### [Tasks]
a. Using the article on color in food photography, answer the following:
(i) Where does the food photographer work?
(ii) What does the article call the most powerful seasoning in food photography?
(iii) How many relationships on the color wheel are said to be worth knowing?
b. List every effect that the article on color in food photography attributes to color in the sentence beginning "Used well".
(Passage for review Opens)
The power of the palette: Why colour is your secret ingredient

When we talk about food, we almost always talk about taste. In photography the split second someone decides whether to stop scrolling or keep going, as we eat with our eyes first.

The most powerful seasoning you have in food photography isn't a filter or a fancy lens. It's colour.

As a food photographer here in Northamptonshire, I've seen first-hand how the right colour palette can turn a simple dish into an emotional experience. Not just something that looks pretty, but something that triggers a genuine craving. Used well, colour tells a story, builds brand recognition, and does a remarkable amount of persuasive work before a single word is read.

Here's how to use it intentionally and no art degree required.


Playing With Colour In Food Photography

COLOUR WHEEL

You don't need to memorise the colour wheel. Just understand the three relationships.

The colour wheel is simply a map that shows which colours work together and why. There are three relationships worth knowing, and once you see them, you'll spot them everywhere.
(Passage for review Closes)
(Records provided Opens)
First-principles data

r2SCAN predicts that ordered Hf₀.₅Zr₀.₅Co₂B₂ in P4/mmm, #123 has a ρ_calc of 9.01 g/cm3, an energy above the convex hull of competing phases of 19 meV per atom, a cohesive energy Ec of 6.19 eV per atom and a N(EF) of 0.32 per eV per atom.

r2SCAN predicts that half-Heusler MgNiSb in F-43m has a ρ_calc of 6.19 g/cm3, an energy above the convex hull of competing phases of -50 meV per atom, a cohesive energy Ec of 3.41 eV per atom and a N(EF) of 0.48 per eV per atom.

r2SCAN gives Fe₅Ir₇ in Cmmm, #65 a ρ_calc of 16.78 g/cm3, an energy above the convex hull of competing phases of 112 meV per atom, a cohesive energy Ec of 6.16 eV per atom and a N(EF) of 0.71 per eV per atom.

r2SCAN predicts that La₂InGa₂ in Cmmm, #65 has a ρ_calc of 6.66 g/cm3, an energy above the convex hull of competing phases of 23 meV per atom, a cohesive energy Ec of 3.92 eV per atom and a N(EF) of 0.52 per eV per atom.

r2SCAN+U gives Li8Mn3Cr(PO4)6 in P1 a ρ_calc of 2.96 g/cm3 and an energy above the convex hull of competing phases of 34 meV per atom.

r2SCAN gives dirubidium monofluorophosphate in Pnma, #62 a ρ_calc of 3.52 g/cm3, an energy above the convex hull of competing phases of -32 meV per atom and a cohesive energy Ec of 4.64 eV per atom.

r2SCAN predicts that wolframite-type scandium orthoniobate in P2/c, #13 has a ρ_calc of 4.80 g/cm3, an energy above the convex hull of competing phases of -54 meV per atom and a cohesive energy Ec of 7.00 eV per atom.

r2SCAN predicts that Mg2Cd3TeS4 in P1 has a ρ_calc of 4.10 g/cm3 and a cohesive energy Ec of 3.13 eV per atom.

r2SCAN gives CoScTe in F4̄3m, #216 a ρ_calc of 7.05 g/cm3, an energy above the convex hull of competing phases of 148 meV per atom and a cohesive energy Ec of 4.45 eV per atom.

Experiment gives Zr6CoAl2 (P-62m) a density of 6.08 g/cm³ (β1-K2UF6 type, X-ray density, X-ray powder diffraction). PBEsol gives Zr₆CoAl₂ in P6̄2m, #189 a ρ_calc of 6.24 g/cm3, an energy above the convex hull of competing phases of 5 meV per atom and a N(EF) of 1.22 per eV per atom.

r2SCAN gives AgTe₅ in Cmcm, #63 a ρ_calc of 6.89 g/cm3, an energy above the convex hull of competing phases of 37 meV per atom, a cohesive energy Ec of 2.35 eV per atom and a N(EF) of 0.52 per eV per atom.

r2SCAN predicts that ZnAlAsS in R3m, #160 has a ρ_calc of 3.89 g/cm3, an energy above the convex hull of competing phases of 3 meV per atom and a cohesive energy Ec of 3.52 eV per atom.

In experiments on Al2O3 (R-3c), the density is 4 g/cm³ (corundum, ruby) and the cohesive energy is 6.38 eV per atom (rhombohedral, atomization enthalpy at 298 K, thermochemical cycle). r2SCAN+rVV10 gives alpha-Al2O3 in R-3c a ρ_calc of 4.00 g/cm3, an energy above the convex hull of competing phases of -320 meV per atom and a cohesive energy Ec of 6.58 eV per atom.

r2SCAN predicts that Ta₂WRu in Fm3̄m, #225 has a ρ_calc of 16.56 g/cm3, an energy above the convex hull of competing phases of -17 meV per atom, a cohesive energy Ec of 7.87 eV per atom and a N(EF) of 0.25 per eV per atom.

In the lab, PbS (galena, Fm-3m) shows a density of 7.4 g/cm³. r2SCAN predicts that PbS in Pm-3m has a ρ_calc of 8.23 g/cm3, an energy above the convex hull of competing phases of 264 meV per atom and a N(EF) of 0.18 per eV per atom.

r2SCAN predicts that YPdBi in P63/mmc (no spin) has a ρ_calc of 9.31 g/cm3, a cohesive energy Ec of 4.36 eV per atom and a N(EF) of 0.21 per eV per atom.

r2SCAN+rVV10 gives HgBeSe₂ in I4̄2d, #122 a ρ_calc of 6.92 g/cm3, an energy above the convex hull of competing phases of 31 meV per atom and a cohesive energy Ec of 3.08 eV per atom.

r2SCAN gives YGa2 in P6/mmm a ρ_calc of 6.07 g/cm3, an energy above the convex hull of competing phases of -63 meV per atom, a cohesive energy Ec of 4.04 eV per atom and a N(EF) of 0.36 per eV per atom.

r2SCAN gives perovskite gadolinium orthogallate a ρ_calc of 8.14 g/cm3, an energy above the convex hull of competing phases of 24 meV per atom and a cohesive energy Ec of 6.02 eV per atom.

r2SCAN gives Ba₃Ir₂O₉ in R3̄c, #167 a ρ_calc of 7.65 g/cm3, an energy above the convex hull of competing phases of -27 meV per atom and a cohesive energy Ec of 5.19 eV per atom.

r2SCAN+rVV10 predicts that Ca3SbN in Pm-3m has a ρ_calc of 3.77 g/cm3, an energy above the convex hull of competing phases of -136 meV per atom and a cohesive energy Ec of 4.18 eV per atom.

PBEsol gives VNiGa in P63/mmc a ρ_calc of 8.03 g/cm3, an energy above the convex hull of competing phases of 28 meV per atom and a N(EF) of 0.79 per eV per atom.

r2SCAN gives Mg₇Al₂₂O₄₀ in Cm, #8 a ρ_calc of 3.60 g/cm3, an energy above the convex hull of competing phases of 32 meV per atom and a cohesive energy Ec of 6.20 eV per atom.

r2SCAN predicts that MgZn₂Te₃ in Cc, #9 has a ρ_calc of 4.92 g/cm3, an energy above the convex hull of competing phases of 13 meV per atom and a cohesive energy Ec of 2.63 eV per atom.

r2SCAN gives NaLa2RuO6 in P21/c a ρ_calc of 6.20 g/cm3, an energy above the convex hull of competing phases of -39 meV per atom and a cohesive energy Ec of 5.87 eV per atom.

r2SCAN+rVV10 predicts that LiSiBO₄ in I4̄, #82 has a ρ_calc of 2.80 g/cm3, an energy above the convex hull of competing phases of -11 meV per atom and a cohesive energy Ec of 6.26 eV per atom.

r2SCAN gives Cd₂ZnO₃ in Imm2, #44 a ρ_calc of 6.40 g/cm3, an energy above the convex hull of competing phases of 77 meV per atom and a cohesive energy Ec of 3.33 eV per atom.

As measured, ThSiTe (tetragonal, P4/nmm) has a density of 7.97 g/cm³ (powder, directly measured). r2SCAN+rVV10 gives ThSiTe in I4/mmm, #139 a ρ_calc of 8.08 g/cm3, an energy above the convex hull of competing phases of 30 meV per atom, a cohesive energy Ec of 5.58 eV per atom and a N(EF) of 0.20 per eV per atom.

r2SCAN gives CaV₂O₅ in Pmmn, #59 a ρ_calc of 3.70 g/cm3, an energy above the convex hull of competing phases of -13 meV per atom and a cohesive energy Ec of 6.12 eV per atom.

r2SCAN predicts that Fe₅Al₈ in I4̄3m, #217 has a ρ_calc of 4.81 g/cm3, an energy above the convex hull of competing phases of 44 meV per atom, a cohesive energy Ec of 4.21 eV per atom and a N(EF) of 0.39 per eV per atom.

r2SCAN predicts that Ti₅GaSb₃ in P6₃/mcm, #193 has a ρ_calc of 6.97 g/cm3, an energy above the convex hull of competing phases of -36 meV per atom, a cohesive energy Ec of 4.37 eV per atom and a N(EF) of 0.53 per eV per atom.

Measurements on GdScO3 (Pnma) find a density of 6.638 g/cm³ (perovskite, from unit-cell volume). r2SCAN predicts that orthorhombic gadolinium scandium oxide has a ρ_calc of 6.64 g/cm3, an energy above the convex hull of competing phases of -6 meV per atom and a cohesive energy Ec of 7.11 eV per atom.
(Records provided Closes)
### [Answers to the exercises]
a.
(i) Northamptonshire
(ii) Color
(iii) Three

b.
- It tells a story.
- It builds brand recognition.
- It does a remarkable amount of persuasive work before a single word is read.